Some traditional versions of the tunes have been refreshed, such as “Away in a Manger,” which features the variation by Spillman and Kirkpatrick. This version differs from the one most Americans are familiar with. I loved it, because until this album, I actually hadn’t realized there were different popular versions of the song! I do not know about the original version of “Once in Roayl David’s City,” but the Baebes’ version of it is beautiful, featuring a wonderful arrangement of vocals.

True to their name, the Mediaeval Baebes include songs that would not be out of place in a medieval church. “Corpus Christi Carol” has an ethereal, polyphonic chant sound, something I can easily see being performed during a Christmas mass. So, too, does “Gaudete” sound like a song that monks or nuns would sing. With its expanded vocals and multiple parts, this song would be amazing to hear in a cathedral.
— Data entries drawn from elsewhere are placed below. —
{"formula": "amorphous Co77Ta23", "xc": "ML-r²SCAN", "remark": "a learned potential made the glass", "formation energy [eV/atom]": 0.05}
{"formula": "amorphous Te₃₆Ge₃₀S₂₀Sb₁₄", "xc": "ML-r²SCAN+rVV10", "remark": "a learned potential made the glass", "formation energy [eV/atom]": -0.04}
* boron carbide (B4C) (#166), (01-12) slab, from the bulk band edges: ML-HSE06 hybrid DFT electron affinity 3.58 eV
* Ca2P6O11 (P1): ML-r2SCAN meta-GGA electronic polarisability 28.8 Å³ per formula unit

Predictions of a model fitted to DFT for real and hypothetical materials (not calculations):

We ran ML-r2SCAN on LaPdRhGa2 [I-4m2] and found that its shear modulus is 37.7 GPa.
When Mg2ZrGeSb4(131) [Amm2] is calculated with ML-RPBE, the CO adsorption energy (RPBE) is -0.72 eV.
We ran ML-r²SCAN+rVV10 on LiZnAlS3 [Cc] and found that its lattice contribution to the thermal conductivity at 300 K (directional average, single isotope per element, r2SCAN + BTE) is 11.6 W/(m·K).
We ran ML-HSE06 on an O-site vacancy (VO) in La2ZnSiO6 [P1] (remark: further charges may be stable) and found that its acceptor ionization energy (−1/0) is 4.98 eV.
We ran ML-r2SCAN on a-Mo–Co–La–Ni (42 at.% Mo, 30 at.% Co, 15 at.% La and 13 at.% Ni) (remark: a learned potential made the glass; the modulus is about 15% above a fully relaxed glass's) and found that its Young's modulus is 90 GPa.
When Na5Mn2GaF12 [P-1] is calculated with ML-r²SCAN+U and HSE06, the clamped-ion dielectric permittivity ε(∞) is 2.00.
When SrAgBiS3(010) [P21/m] (from the bulk band edges) is calculated with ML-HSE06, the E_vac − E_VBM is 5.05 eV.
When nickel monoaluminide (110) on bismuth oxychloride (001) (matlockite type) is calculated with ML-r²SCAN+rVV10 with HSE06 band edges, the n-type Schottky barrier height is 0.31 eV.
When CsRhGa5 [P4/mmm] is calculated with ML-r2SCAN, the Drude plasma frequency calculated with r2SCAN is 4.46 eV.
When Ru alloyed with Hg (T = 500 K) is calculated with ML-r2SCAN, the segregation free energy at grain boundaries (ΔF_seg) is -0.91 eV.
When the (100) surface of C7H5Br2NO [P212121] is calculated with ML-r2SCAN, the surface formation energy is 0.08 J/m².
When Hf6ZnBi2 [P-62m] is calculated with ML-r2SCAN, the shear modulus is 63 GPa.
When Rb2NbV4CuF16 [P4/mmm] is calculated with ML-HSE06, the estimated VBM–CBM gap is 1.19 eV.
We ran ML-HSE06 on Sr2CuGe2O7(111) [P-421m] (from the bulk band edges) and found that its E_vac − E_VBM is 7.03 eV.
When non-crystalline tantalum phosphorus lanthanum oxide (P/(Ta+P+La) = 0.06, La/(Ta+P+La) = 0.04) is calculated with ML-r2SCAN (remark: a learned potential made the glass), the ε_s is 17.9.
When a NiZr/a-HfO2 gate stack is calculated with ML-r2SCAN (remark: a learned potential made the glass), the ideal work of separation with unrelaxed surfaces is 3.29 J/m².
When non-crystalline aluminum phosphorus germanium oxide (P/(Al+P+Ge) = 0.16, Ge/(Al+P+Ge) = 0.07) is calculated with ML-r²SCAN+rVV10 (remark: a learned potential made the glass), the density ρ is 3.15 g/cc.
We ran ML-r2SCAN on Si2Te3 [R-3m] and found that its estimated VBM–CBM gap is 0.00 eV.
We ran ML-r2SCAN on Cs4SnBi2(010) [Pbca] and found that its surface formation energy is 0.19 J/m².
We ran ML-r2SCAN on Y21Ni3Sn8 [Pm-3m] and found that its ΔE_f is -0.61 eV/atom.
We ran ML-r²SCAN+rVV10 with HSE06 band edges on calcium hexafluoroplatinate (01-12) [R-3]/digallium pentatelluride (101) [I4/m] and found that its valence band step from Ga2Te5 to CaPtF6 is -3.63 eV.
We ran ML-r²SCAN+rVV10 on YMg2Bi2 [P-3m1] and found that its ħω_p is 3.69 eV.
We ran ML-r2SCAN on SnAsP4Pd14 [I4/mmm] and found that its estimated VBM–CBM gap is 0.00 eV.
When the germanium–Zn0.8125Mg0.1875S0.1875Se0.8125 heterointerface grown on Al0.875Ga0.125P0.6875Sb0.3125(110) is calculated with ML-HSE06 with spin–orbit coupling (remark: this method failed a lab check), the valence band step from Zn0.8125Mg0.1875S0.1875Se0.8125 to Ge is 1.81 eV.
| Compound | Symmetry | Theory | Remark | Result |
|---|---|---|---|---|
| tetragonal Ca2F6Mg | I4/mmm | ML-HSE06 | - | high-frequency relative permittivity 2.08 |
| monoclinic C3Mn7N5Nb3Sc | P21/m | ML-PBEsol | - | ΔHf -0.69 eV/atom |
| Co3Ni gate electrode on HfO2 | - | ML-r2SCAN | a learned potential made the glass; this method failed a lab check | effective work function 4.29 eV |
| AlTa2O6 | C2/c | ML-r2SCAN | - | high-frequency relative permittivity 6.14 |
| CaCuF4 | R3m | ML-r²SCAN+U | - | me* 15.2 m_e |
| tetragonal KNpO4Rb | I4mm | ML-r2SCAN | - | bulk modulus B 62 GPa |
| HgO/Zn0.75Cd0.25O heterostructure grown on ZnO(0001) | - | ML-HSE06 + spin-orbit coupling | this method failed a lab check | conduction band offset (Cd0.25Zn0.75O relative to HgO) 0.48 eV |
| In0.125Al0.4375Ga0.4375Sb/MgSe heterostructure grown on InAs(001) | - | ML-HSE06 + spin-orbit coupling | this method failed a lab check | conduction band offset (MgSe relative to In0.125Al0.4375Ga0.4375Sb) -0.13 eV |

Predictions of a model fitted to DFT for possibly hypothetical materials (not calculations):

We ran ML-r2SCAN on the yttrium cobalt platinum silicide Y₂CoPtSi₄ (space group No. 38) and found that its Debye sound velocity v_D is 3.38 km/s. We ran ML-r2SCAN+SOC on the rubidium mercury iodide Rb₂Hg₃I₈ (space group No. 12) and found that its conduction-band spin-splitting coefficient α is 0.0000 eV Å.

crystal & space group & system & functional & remark & result \\
\hline
bcc tantalum metal & - & dilute-limit Te incorporation & ML-r²SCAN & - & solution energy relative to the elemental solute 0.18 eV \\
Cs2WSe2S2 & Pnma & neutral S vacancy (V_S), S-rich regime & ML-r²SCAN & - & E_form 3.35 eV \\
WIr/InAs(100) stack & - & - & ML-r²SCAN & - & areal energy density of the interface 1.30 J/m^2 \\
Ta(100)/1L h-BN & - & - & ML-r2SCAN+rVV10 with HSE06 band edges & this method failed a lab check & electron Schottky barrier 1.68 eV \\
SiGe (Ge fraction 0.90625)–ZnSeTe (Te fraction 0.1875) heterointerface (substrate: ZnSe(001)) & - & - & ML-HSE06 + SOC & this method failed a lab check & conduction band discontinuity ΔE_c (positive if higher in ZnSe0.8125Te0.1875) 0.10 eV \\
TiNbAl2 & I4/mmm & (301) surface & ML-r²SCAN & - & electron work function 4.16 eV \\
Pt4Cu3Al & I4/mmm & (001) surface & ML-r²SCAN & - & surface energy γ 2.01 J/m^2 \\
In5Fe9Co3Ru2Pt6 & Cm & - & ML-r²SCAN & - & plasma frequency 3.98 eV \\
PbOSe(001) & P4/nmm & - & ML-r²SCAN & - & ionization potential 5.34 eV \\
InGaSb (In fraction 0.5)–Al0.5625Ga0.4375As0.125Sb0.875 heterointerface (substrate: In0.4375Al0.5625Sb(001)) & - & - & ML-HSE06 + SOC & this method failed a lab check & conduction band discontinuity ΔE_c (positive if higher in Al0.5625Ga0.4375As0.125Sb0.875) 0.44 eV \\
a-(SiO2)0.511(CaO)0.378(Al2O3)0.111 & - & - & ML-r²SCAN & a learned potential made the glass & DC dielectric constant 7.8 \\
CdSiAsSe4(010) & P2 & - & ML-r2SCAN+rVV10 & - & surface energy γ 0.31 J/m^2 \\
I4/mmm Cs2HgO2(110) on I-42d CuGaS2(110) & - & - & ML-r2SCAN+rVV10 & this method failed a lab check & separation work 0.68 J/m^2 \\
TlBiS2(0001) covered by HfB12(110) & - & - & ML-r2SCAN+rVV10 with HSE06 band edges & this method failed a lab check & electron Schottky barrier -0.35 eV \\
amorphous Si60W26Y7Zr7 oxynitride with 34% N & - & - & ML-r2SCAN+rVV10 & a learned potential made the glass & formation energy -2.19 eV/atom \\
Sr3MnSnO7 & I4mm & - & ML-r2SCAN+U & - & shear modulus μ 85 GPa \\
Li4MgAs2O10 & Ama2 & - & ML-HSE06 with spin-orbit coupling where it matters, over all directions & - & average electron effective mass 1.66 mₑ \\
Sc3V & Pm-3n & (310) surface & ML-r²SCAN & - & electron work function 3.27 eV \\
In0.75Ga0.25As0.875Sb0.125/CdS0.9375Te0.0625 on InP(001) & - & - & ML-HSE06 + SOC & this method failed a lab check & conduction band discontinuity ΔE_c (positive if higher in CdS0.9375Te0.0625) 0.20 eV \\
Ta3Zn gate electrode on a-ZrO2, with 4.5 O/nm² at the interface & - & - & ML-r²SCAN & a learned potential made the glass; this method failed a lab check & EWF 3.95 eV \\
Fr2AlCoB2F13 & Pm & - & ML-r2SCAN+U & without LO-TO splitting & highest Γ-point phonon frequency 1148 cm⁻¹ \\
PbZn16Si7O40 & Pm & Zn vacancy (V_Zn), growth conditions giving the lowest defect formation energy & ML-r2SCAN with HSE06 band edges & further charges may be stable & defect formation enthalpy with the Fermi energy at midgap 2.31 eV \\
amorphous Hf61Ta24Y15 oxide & - & - & ML-r²SCAN & a learned potential made the glass & DC dielectric constant 19.4 \\
Nb2BeSn3 & Fd-3m & - & ML-r²SCAN & - & compression modulus 110 GPa \\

| Formula | Symmetry | Theory | B$_0$ [GPa] |
|---|---|---|---|
| AgAu$_6$Sn | Amm2, orthorhombic | ML-r²SCAN | 127 |
| Ag2GeO3 | Cc | ML-r²SCAN | 76 |
| Cr$_2$Zr$_3$N$_6$ | I4/mmm, tetragonal | ML-r²SCAN | 230 |
| InHTe | C2/m, monoclinic | ML-r2SCAN+rVV10 | 15.8 |
| Sc$_2$CF | I4$_1$/amd, tetragonal | ML-r²SCAN | 128 |
| TiV$_2$Ir | P4$_2$/mmc, tetragonal | ML-r²SCAN | 227 |
| Nb$_4$Si$_4$In$_3$Tl | P1, triclinic | ML-r2SCAN+rVV10 | 122 |
| TiZr$_2$As | Cmcm, orthorhombic | ML-r²SCAN | 123 |
| MgHg$_2$ZnTe$_4$ | I$\bar{4}$2m, tetragonal | ML-r2SCAN+rVV10 | 43.6 |
| Ca$_4$Li$_4$BAs$_3$S$_{12}$ | R3, rhombohedral | ML-r²SCAN | 30.8 |
| YV2As3 | Immm | ML-r²SCAN | 94 |
| Mn(H$_2$PO$_4$)$_2$·4H$_2$O | P$\bar{1}$, triclinic | ML-r2SCAN+U+rVV10 | 35.6 |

Estimates, from a fitted model

For each compound: ML-estimated isotropic shear modulus [gigapascals]; ML-estimated atomic volume [Å³]; ML-estimated thermal expansion coefficient [10⁻⁶ K⁻¹]
Mg1.9Co0.1Si0.49Sn0.5Bi0.01 (Fm-3m): 37.7, 22.0, 16
H12C20Se2I3N11: 5.7, 13.79, 28
TmSb2: 31.9, 26.4, 13
SbP: 28.2, 23.9, 10
VGa8Fe: 62, 16.95, 13
V1.98Zr0.02O5: 37.5, 12.83, 16
Sr5AgRh2: 13.4, 32.0, 21
ScTi2Al4: 72, 17.03, 12
Ti8.07Ni4.93 (R-3m): 55, 14.52, 11
Mn2AlSi2: 89, 12.79, 12
Ti2.73Ta2.27AlC4: 146, 11.98, 8
SrLa2Sm2O7: 58, 15.97, 11
CaMoIn: 35.2, 23.4, 13
chlorine monofluoride (ClF): 4.94, 20.0, 43
Ta2Al0.94Ag0.06C: 116, 14.15, 7.7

# Estimates from a network trained on simulations for materials that may not exist (not calculations)

compound, symmetry, system, method, remark, result
RhZr₄Te₈, R3̄m, "Rh–Zr exchange defect, charge: 0", ML-r2SCAN meta-GGA, -, energy to exchange two nearby atoms 1.47 eV
Hf₇Sc₇Bi₂, Pm, -, ML-r2SCAN meta-GGA, -, bulk modulus 79 GPa
"R3m GeTe(11-20) on F-43m ScPtSb(100), fit 2", -, -, ML-r²SCAN+rVV10 with HSE06 band edges, -, valence offset (film less substrate) -0.38 eV
R-3m AgScO2(0001) on R-3m Ba3P2O8(0001), -, -, ML-r²SCAN+rVV10, this method failed a lab check, work of separation 1.31 J/m²
CaAg contact to Si(111), -, -, ML-r²SCAN with HSE06 band edges, this method failed a lab check, electron barrier 0.43 eV
(011) YBiPdSe₃ surface, Cmcm, -, ML-r2SCAN meta-GGA, -, surface energy 0.38 J/m2
CaSnO₃/SrSnO₃ heterojunction grown on PbHfO₃(001), -, -, an ML model of a dielectric-dependent hybrid+SOC, this method failed a lab check, electron barrier from the first layer into the second -0.27 eV
Ga₁₃Ge₂₀Sb₁₉Te₄₄Se₄ glass, -, -, ML-r²SCAN+D3, a learned potential made the glass, formation energy -0.06 eV/atom
Sc₂Mo₃O₁₂, Pbcn, -, ML-r2SCAN meta-GGA, without LO-TO splitting, highest zone-center phonon frequency 1014 cm-1
Gd2PbO5, C2/c, "Gd and Pb on each other's sites, charge: 0", ML-r2SCAN meta-GGA, -, energy to exchange two nearby atoms 1.00 eV
Si₀.₉₄La₀.₀₆O₀.₅₂N₀.₉₆₆ glass, -, -, ML-r²SCAN+rVV10, a learned potential made the glass, Young's modulus 180 GPa
(101̄3) Y₂AgAuS₄ surface, P6̄m2, -, ML-r2SCAN meta-GGA, -, ionization energy 5.66 eV
Sr₃CdTa₂O₉, P3̄m1, -, ML-r2SCAN meta-GGA, -, hole mass 1.52 m_e
Cu3Au(111) on PbWO4(101) (scheelite structure), -, -, ML-r²SCAN+rVV10 with HSE06 band edges, -, electron barrier 2.07 eV
Li₃SbO₃, I4̄3m, Sb-on-Li antisite, ML-r²SCAN with HSE06 band edges, further charges may be stable, transition level above valence band (0/-1) 3.33 eV
Na₄MgSi₂GeAs₃N₁₁, I4̄, -, ML-r2SCAN meta-GGA, -, static dielectric constant 9.1
In₀.₀₆₂₅Al₀.₆₂₅Ga₀.₃₁₂₅N/In₀.₃₁₂₅Al₀.₁₈₇₅Ga₀.₅N heterojunction grown on AlN(0001), -, -, ML-HSE06+SOC, this method failed a lab check, electron barrier from the first layer into the second -1.17 eV
(001) Y₄Pd₂N surface, I4/mmm, -, ML-RPBE, -, adsorption energy of OH by RPBE -1.99 eV
Pb₂OClF(001) deposited on ZnO(112̄0), -, -, ML-r²SCAN+rVV10, this method failed a lab check, work of separation 0.89 J/m²
Zr₅₅Te₃₄Se₁₁ glass, -, -, ML-r²SCAN with HSE06's shift, a learned potential made the glass; this method failed a lab check, predicted Tauc gap 2.24 eV
amorphous Ta84La16 oxide, -, -, ML-r²SCAN+rVV10, a learned potential made the glass, formation energy -3.16 eV/atom
single-layer α-In₂Se₃ (tetrahedral In down) on a Bi(0001) electrode, -, -, ML-r²SCAN+rVV10 with HSE06 band edges, this method failed a lab check, electron barrier 0.32 eV
CaGa₄O₇(201̄) deposited on AlPO₄(0001), -, -, ML-r²SCAN+rVV10, this method failed a lab check, work of separation 2.54 J/m²
Cs₂Na₄Zn₂O₅, P4₂/mnm, -, ML-r²SCAN+rVV10, -, predicted band gap 2.20 eV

Plenty of the songs in the album are lighthearted and joyful, such as “Ding Dong Merrily on High” and “In Dulci Jubilo.” The happiness of these tunes carries on into more folksy songs such as “In the Bleak Midwinter,” “We Three Kings,” “Silent Night,” and “I Saw Three Ships.” These songs, while still being Christmasty and caroly (are they words? They are now!), also have a sound that would be at home at any Renaissance Festival. The guitars and fiddles in some of them add a fun touch, and the minimal accompaniment in others serves to highlight further the talents of the women.

Overall, this is one of my favorite Christmas albums, and it is, in my opinion, one of the best albums the Mediaeval Baebes have ever done. It showcases their a capella strengths, the traditional arrangements get a makeover, and in general is just a lovely album. Get thee a copy forthwith!